__Excerpted text__:

|---|

Walls of stone

No one can possibly dispute that the last year of the first decade of the 21st century has been India’s year of unending scams, scandals and shame. Even more mortifying is the thought that the year that has just dawned is unlikely to be any better and may indeed turn out to be worse. For, the scourge of venality, graft, corruption and gross abuse of power that has been eating into the nation’s vitals has been multiplying itself so fast and so far as to boggle the mind. Nor is there anything to show that this terrible trend is weakening.
Incredible though it may seem the shape of things to come in independent India was foreshadowed in the events that took place a decade before the tryst with destiny, to go back no farther than that. During the short period of two years between 1937 and the start of World War II in 1939, when the Congress, then a freedom movement, was in power in nine provinces under the British scheme of diarchy, the Mahatma was deeply disturbed by some incidence of malfeasance among Congress ministers.

|---|

__Required action__: According to "Walls of stone", in how many provinces was the Congress in power between 1937 and the start of World War II?

__Study material__:
|---|

DFT results

## CaMnPa2O8 (#65)
DFT-HSE06 results
calculated bandgap: 2.91 eV

## Y6CrTe2 (#189)
r²SCAN+rVV10 results
calculated bandgap: 0.00 eV

## Na4Er3BiS8 (#166)
DFT-HSE06 results
remark: 4f levels left out
calculated bandgap: 3.20 eV

## LaY3O6 (Ia-3)
GW (G0W0@r²SCAN) results
calculated bandgap: 5.92 eV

First-principles data

At the PBEsol level, the band of the wag of SiH2 bonded to C and Si (mixed with the rock of CH3 bonded to Si; Si-C stretch of CH3 bonded to Si; one mode per cell) at the reacting site after the step SiH3CH3(g) → SiH2CH3* + H* (at an adatom and the nearest rest atom (bare Si and bare Si)) on clean Si(111)-2×2 with adatoms (1.5 nm² cell) (remark: the product may have lower forms) shows a harmonic wavenumber of 641 cm-1.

DFT results

Within r²SCAN, YPtHg (No. 62) is found to have a formation energy per atom of -0.94 eV atom⁻¹.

|---|

__Solution to the problem__: Nine provinces.